NSIA Funds
Future
Generations Fund

Objective
To invest in a diversified portfolio of growth investments to provide future generations of Nigerians a savings base for such time as the hydrocarbon reserves are exhausted.
Initial %Assets Allocation & Size
40% allocation / US$400 million
New % Allocation & Current Size**
30% allocation / US$921million
Strategic Asset Allocation / Focus Sectors.
Asset Class Allocation
Public Equity | 30% |
Private Equity/Venture | 25% |
Absolute Return | 20% |
Cash & Other Diversifiers |
25% |
Mandate / Recent Investments
- Public Equity is split 50% Developed markets and 50% Emerging Markets
- Private Equity Commitment is split roughly 25% secondary and 75% primary interest.
- Absolute returns: Four Hedge fund strategies such as global macro, credit, long/short equity etc.
- Others include Aircraft leasing, Healthcare royalty, commodity etc.
Expected Average Annualized Returns
US CPI + 400 BPS
Investment Horizon
Medium to Long Term

With effect from 2018, the Future Generations Fund (FGF) began to receive 30% of the core capital contributions to the Authority. The Board’s decision for the restructuring was based on the need to increase infrastructure investment in the country, which would also benefit future generations. The NIF, therefore, started to receive an additional 10% of subsequent fund allocations to the Authority.
The FGF is a long-term investor and has an investment horizon of above 20 years, so it is expected to weather multiple economic and market cycles. Diversification is used as a key risk management tool in achieving the investment objectives and mitigating the effects of volatility and uncertainty on the Fund’s investment.

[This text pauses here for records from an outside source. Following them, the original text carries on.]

1. Al1 Fe2 Mn1 (space group P4mm): DFT-r2SCAN EFG V_zz (Mn) -0.41 ×10²¹ V/m², (V_xx − V_yy)/V_zz at the Mn site 0.00, Mn NQCC (absolute value) 3.26 MHz, highest ν_NQR(Mn) 0.978 MHz, EFG V_zz (Al) -0.82 ×10²¹ V/m², (V_xx − V_yy)/V_zz at the Al site 0.00
2. Br6 K1 Na5 (space group C2/m): r2SCAN+rVV10 shifted to the HSE06 gap static index of refraction (electronic only) 1.68, high-frequency dielectric constant ε_∞ 2.81, refractive index at 589 nm 1.70, birefringence Δn at long wavelengths 0.000, double refraction for 589 nm light 0.000, Abbe number V_d 37
3. Li4 P4 Ra3 (space group Immm): DFT-r2SCAN effective mass of electrons 0.51 m₀
4. Al4 Ga1 Pt1 (space group I4_1/amd): DFT-r2SCAN occupation n_3p per Al atom 2.0, E_F-referenced center of mass of the occupied Al 3p partial DOS -4.06 eV
5. Co2CrIn Heusler alloy: DFT-r2SCAN interband contribution to ε_2 at 0.5 eV 39, interband contribution to ε_2 at 0.75 eV 34, interband contribution to ε_2 at 1 eV 30, interband contribution to ε_2 at 1.25 eV 24, interband contribution to ε_2 at 1.5 eV 24, interband contribution to ε_2 at 2 eV 20
6. F6 K4 Ni1 (space group R-3c): r2SCAN+U EFG V_zz (Ni) 0.061 ×10²¹ V/m², (V_xx − V_yy)/V_zz at the Ni site 0.00, Ni NQCC (absolute value) 0.237 MHz, highest ν_NQR(Ni) 0.119 MHz, EFG V_zz (F) 5.78 ×10²¹ V/m², (V_xx − V_yy)/V_zz at the F site 0.13
7. Sr2ZnP (space group Amm2): r2SCAN+rVV10 wavelength of the reflectance dip 400 nm, reflectivity at the dip 30 %
8. F4 Mo1 (space group Fmmm): DFT-HSE06 maximum absolute site-projected moment within Mo spheres 1.02 Bohr magnetons
9. As2 Bi1 La6 Sb3 (space group C2/m): r2SCAN+rVV10 E_F-referenced center of mass of the occupied Bi 6p partial DOS -1.57 eV, occupation n_5s per Sb atom 1.5, E_F-referenced center of mass of the occupied Sb 5s partial DOS -8.40 eV, occupation n_5p per Sb atom 3.8, E_F-referenced center of mass of the occupied Sb 5p partial DOS -1.58 eV, occupation n_4s per As atom 1.5
10. Mg2Cr2O7 (space group C2/m): r2SCAN+U spin splitting between the valence band edges 1.31 eV, fully spin-polarised energy range at the bottom of the conduction band 1.28 eV
11. As4 K7 Ta1 (space group Pmn2_1): r2SCAN+rVV10 occupation n_3p per K atom 6.0, DOS-weighted average of E − E_VBM over occupied K 3p states -14.57 eV, occupation n_5d per Ta atom 3.8, occupation n_4s per As atom 1.7, DOS-weighted average of E − E_VBM over occupied As 4s states -9.23 eV, occupation n_4p per As atom 4.5
12. Ag1 Co1 Zn2 (space group P4/mmm): DFT-r2SCAN partial DOS of Co 3d states at E_F per eV and Co atom 0.47, partial DOS of Ag 4d states at E_F per eV and Ag atom 0.029, partial DOS of Zn 3d states at E_F per eV and Zn atom 0.010
13. B2 Li3 Lu1 O6 (space group P2_1/c): DFT-r2SCAN effective hole mass along a direction 5° from the a axis 1.6 m₀, hole effective mass m_h* at 5° from the (001) normal 3.3 m₀, m*_h,b 6.1 m₀
14. Y4NiBi (space group P21/m): DFT-r2SCAN Ni local moment -0.03 Bohr magnetons
15. Ba1 Pt2 Si4 (space group I4/mmm): DFT-r2SCAN ρ 7.11 g/cc
16. C11H15CrN2O10 (space group C2/c): r2SCAN+rVV10 H–O nearest-neighbor distance 0.99 Å, N–H nearest-neighbor distance 1.02 Å, H–C nearest-neighbor distance 1.08 Å, C–O nearest-neighbor distance 1.23 Å, N–C nearest-neighbor distance 1.34 Å, Cr–O nearest-neighbor distance 1.95 Å
17. Cl1 S1 Sr1 Tl1 (space group R3m): DFT-HSE06 theoretical band gap E_g 3.54 eV
18. Ba1 O8 S2 Sn1 (space group P-3): DFT-r2SCAN effective mass of electrons 2.10 m₀
19. C8H6Cl2Cu2N4 (space group P2_1/c): r2SCAN+rVV10 occupation n_3d per Cu atom 9.6, DOS-weighted average of E − E_VBM over occupied Cu 3d states -0.98 eV, occupation n_2p per C atom 2.4, DOS-weighted average of E − E_VBM over occupied C 2p states -6.25 eV, occupation n_2p per N atom 3.0, DOS-weighted average of E − E_VBM over occupied N 2p states -5.84 eV
20. Si6 Ta2 W1 (space group C222): DFT-r2SCAN Bader volume averaged over Ta sites 13.5 Å³, Bader volume averaged over W sites 15.6 Å³, Bader volume averaged over Si sites 14.0 Å³
21. Ba2TaWO6 (space group Fm-3m): DFT-HSE06 maximum absolute site-projected moment within W spheres 1.31 Bohr magnetons
22. Cl12 Co1 Y7 (space group R-3): r2SCAN+rVV10 Bader partial charge averaged over Y sites 1.80 e, Bader partial charge averaged over Co sites -3.03 e, Bader partial charge averaged over Cl sites -0.80 e
23. Mo1 Sb1 Ti2 (space group P4/mmm): DFT-r2SCAN nearest-neighbour Ti–Ti distance 2.77 Å, Ti–Mo nearest-neighbor distance 2.80 Å, Ti–Sb nearest-neighbor distance 2.88 Å
24. cubic perovskite AgNiF3: r2SCAN+U rigidity modulus 36.8 GPa, Young's modulus 98.6 GPa, negative ratio of transverse to axial strain 0.34, ρ 6.03 g/cc, bulk modulus −V(∂P/∂V) 103 GPa, universal anisotropy 1.2
25. Ag6ZnGa8 (space group R-3): DFT-r2SCAN Drude plasma frequency 5.43 eV, √⟨v_F²⟩ 8.37 ×10⁵ m/s, bulk resistivity × electron mean free path 14.7 ×10⁻¹⁶ Ω m², minimum plasma frequency 4.48 eV, largest principal value of ω_p 5.85 eV, electrical resistivity times electron mean free path (ρ·λ) for transport along the best axis 12.7 ×10⁻¹⁶ Ω m²
26. Au4 Mg7 Sr3 (space group C2/m): DFT-r2SCAN Drude plasma frequency 3.97 eV, √⟨v_F²⟩ 5.18 ×10⁵ m/s, bulk resistivity × electron mean free path 18.0 ×10⁻¹⁶ Ω m², minimum plasma frequency 2.98 eV, largest principal value of ω_p 4.96 eV, electrical resistivity times electron mean free path (ρ·λ) for transport along the best axis 12.1 ×10⁻¹⁶ Ω m²
27. O4 Pt1 Ru1 (space group P2_1/c): DFT-r2SCAN atomization energy per atom with SOC 4.71 eV/atom
28. CaMn2C2 (space group Fddd): DFT-r2SCAN Bader partial charge averaged over Ca sites 1.38 e, Bader partial charge averaged over Mn sites 0.87 e, Bader partial charge averaged over C sites -1.56 e
29. At1 Li2 O6 Y1 (space group R-3): DFT-r2SCAN effective mass of electrons 1.20 m₀
30. Cu1 Ga2 Sc1 (space group Cmcm): DFT-r2SCAN Cu NQCC (absolute value) 8.57 MHz, highest ν_NQR(Cu) 4.72 MHz
31. Fe1 O4 Ta1 (space group Pnc2): r2SCAN+U VB1–VB2 splitting in the spin channel of the VBM 0.21 eV
32. F6 Ni1 Zr1 (space group R-3): r2SCAN+U Ni–F nearest-neighbor distance 2.00 Å, Zr–F nearest-neighbor distance 2.02 Å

The Fund has a multi-asset strategy and investments range from traditional assets, such as equities, to alternative assets including hedge funds and private equity. The Board Investment Committee approved a strategy that provides guidelines for the Fund’s investments, in line with its risk and return objectives.
The asset allocation is based on long-term risk and return objectives, with due consideration to volatility, and is diversified across various asset classes. This ensures that risk is mitigated. Due to the Fund’s long-term horizon, the asset allocation is skewed to growth assets which account for 85% of the allocation. The rest is apportioned to inflation hedges (10%) and deflation hedges (5%). External managers are used to gain exposure to these asset classes at this point in the Authority’s life cycle.